Abstract

In this paper, we determine conditions for the existence of an epimorphism between two finite 4-valued modal algebras and state a method to obtain it. Furthermore, we obtain formulas which generalize those indicated by R. Sikorski for finite Boolean algebras [1] , and by M. Abad and A. V. Figallo for finite 3-valued ukasiewicz algebras [2] .
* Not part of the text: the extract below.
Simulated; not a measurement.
{"formula": "RbZn4P3", "space_group": "P4/mmm", "property": "orbital make-up of the electronic states", "method": {"name": "r²SCAN, with Löwdin's projections of the states", "program": "our DFT code", "known_error": "In our tests on 61 crystals, our DFT code and VASP agreed within 0.05 eV on a centre and 1 point on a share nine times in ten, but another choice of orbitals often changes a share by 10 to 60% of itself, and typically moves a centre by 0.1 eV, or by 0.3 for an early metal's d and 0.7 for a metal's p."}, "notes": ["Our DFT code projects the states on free atoms' orbitals, made orthogonal by Löwdin's method, and our own script averages over energy, so counts and shares are approximate.", "A shell's centre is the mean energy of the middle 80% of its filled states, over all its element's atoms, and its marks are the means around their 10% and 90% points. Its count includes its share of the bonds, so a formally empty shell has one too.", "In our tests against measurement (in arXiv:1505.05245 and arXiv:2007.11150), r²SCAN put the d states of Zn and Cd 1.6 to 3.2 eV too high.", "Energies are from the valence-band top, and states are counted down to −17 eV. A shell may have gaps between its marks, so its centre is a mean and needn't be a level. Weight in a distant band can pull a mark far out, and the centre too.", "The shares of the highest filled and the lowest empty state are means over any states that are degenerate with them. Those within 0.3 eV can differ, since a flatter band nearby can outweigh that state.", "These states are calculated without spin–orbit coupling, which would split Rb 4p."], "caution": "Some of these results are doubtful; see the notes after them.", "values": {"filled_shells": {"Rb 4p": {"electrons_per_atom": 6.0, "centre_eV": -11.76, "lower_mark_eV": -12.0, "upper_mark_eV": -11.4}, "Zn 3d": {"electrons_per_atom": 10.0, "centre_eV": -7.42, "lower_mark_eV": -7.8, "upper_mark_eV": -6.9}, "P 3p": {"electrons_per_atom": 4.7, "centre_eV": -2.83, "lower_mark_eV": -6.5, "upper_mark_eV": -0.8}}, "shares_within_0.3_eV_of_the_valence_band_top_percent": {"P 3p": 91, "Zn 3d": 6, "the rest": 3}, "shares_within_0.3_eV_of_the_conduction_band_bottom_percent": {"P 3p": 4, "Zn 3d": 1, "the rest": 95}, "shares_of_the_highest_filled_state_percent": {"P 3p": 92, "Zn 3d": 6, "the rest": 2}, "shares_of_the_lowest_empty_state_percent": {"Zn 3d": 1, "the rest": 99}}, "structure": {"cell": {"a": 4.033, "c": 10.14}, "sites": [["Rb", "1a", 0, 0, 0], ["Zn", "4i", 0, 0.5, 0.3444], ["P", "1b", 0, 0, 0.5], ["P", "2h", 0.5, 0.5, 0.2175]], "relaxed_in": "r²SCAN", "starting_structure": "a measured one from the Crystallography Open Database"}, "ground_state": {"method": "r²SCAN", "program": "our DFT code", "energy_above_hull_meV_per_atom": 0, "magnetic_order": "none"}, "notes_on_the_results": {"notes": ["The highest energy at which Rb 4p holds most of the states is −11.54 eV, with no empty range between that and the next filled states.", "The rest of the states lies in shells that aren't named, such as most elements' outer s, or in no orbital, as between the atoms. At the conduction-band bottom it is so large that the named shells are a poor description. Most metals' empty p shells aren't projected on, so their neighbours' counts and shares take in part of that weight.", "The remaining notes are on the crystal's structure and ground state.", "Learned potentials relaxed some other structures of this formula and put them higher, and DFT didn't calculate them, so one may still be lower.", "In r²SCAN, a gap as narrow as this crystal's is often half the real one, or less."]}, "run_times": {"this_property": ["Our DFT code, r²SCAN single point with density of states (8 atoms, 147 k-points, 1,176-point k-mesh for the density of states): 9 s on 16 vCPUs (AMD EPYC)."]}}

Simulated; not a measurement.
{"formula": "FeAl", "space_group": "P4/mmm", "property": "the elastic constants, and the bulk, shear and Young's moduli", "method": {"name": "small strains, starting from the crystal as relaxed in RPBE", "program": "our DFT code", "run_in": "RPBE", "as_run": ["Our DFT code strained the relaxed crystal, in RPBE."], "by_quantity": ["elastic constant C₁₁, elastic constant C₁₂, elastic constant C₁₃, elastic constant C₃₃, elastic constant C₄₄, elastic constant C₆₆: RPBE; in the listed cell's axes, as a mean over any domains of the calculated P4/mmm structure"], "in_general": "The cell is strained slightly along each independent direction, its atoms are relaxed, and the elastic constants are read from the stresses, in the ground state's own method and magnetic order. The moduli are Hill's means for a dense polycrystal at 0 K. They say how a perfect crystal gives at first, and nothing of when it yields or breaks. Our DFT code, VASP or ABINIT gives the forces and stresses, and our own scripts fit the constants to them. Outside our DFT code they also relax the atoms, and they correct VASP's stress for its cutoff."}, "notes": ["Our DFT code strained the relaxed crystal, in RPBE."], "structure": {"cell": {"a": 2.981, "c": 2.785}, "sites": [["Fe", "1a", 0, 0, 0], ["Al", "1d", 0.5, 0.5, 0.5]], "relaxed_in": "RPBE", "starting_structure": "a measured one from the Crystallography Open Database"}, "values": {"bulk_modulus_in_GPa": 133, "shear_modulus_in_GPa": 94, "Young's_modulus_in_GPa": 228}, "notes_on_the_results": {"notes": ["Elastic constants in GPa (atoms relaxed under strains of about 2%, x along a and y in the plane of a and b): C₁₁ = 196, C₁₂ = 103, C₁₃ = 84.4, C₃₃ = 265, C₄₄ = 122, C₆₆ = 133.", "A polycrystal, by Hill's mean: bulk modulus 133 GPa, shear modulus 93.8 GPa, Young's modulus 228 GPa, Poisson's ratio 0.21."]}, "run_times": {"this_calculation": ["Our DFT code, RPBE relaxation in a fixed cell for the elastic constants, 5 runs (4 atoms, 8,424 k-points, spin-polarised, 1 step): 5 to 27 s each on 16 vCPUs, summing to 67 s."]}}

Keywords:Four Valued Modal Algebras, Tetravalent Modal Algebras, De Morgan Algebra, Epimorphisms, Automorphisms

1. Introduction

Tetravalent modal algebras were first considered by A. Monteiro and studied mainly by I. Loureiro, A. V. Figallo, A. Ziliani and P. Landini (see [3] -[10] ). Later, in 2000, J. M. Font and M. Rius [11] showed their interest in the logics originated by the lattice aspects of these algebras. Following A. V. Figallo’s terminology, we call them four-valued modal algebras (or 4-valued modal algebras). In addition, the interesting 2013 work by M. Coniglio and M. Figallo (see [12] ) has given, in our opinion, a new impulse to the profound study and development of the tetravalent modal algebras. For further information the reader interested in this subject is referred to the bibliography recommended below.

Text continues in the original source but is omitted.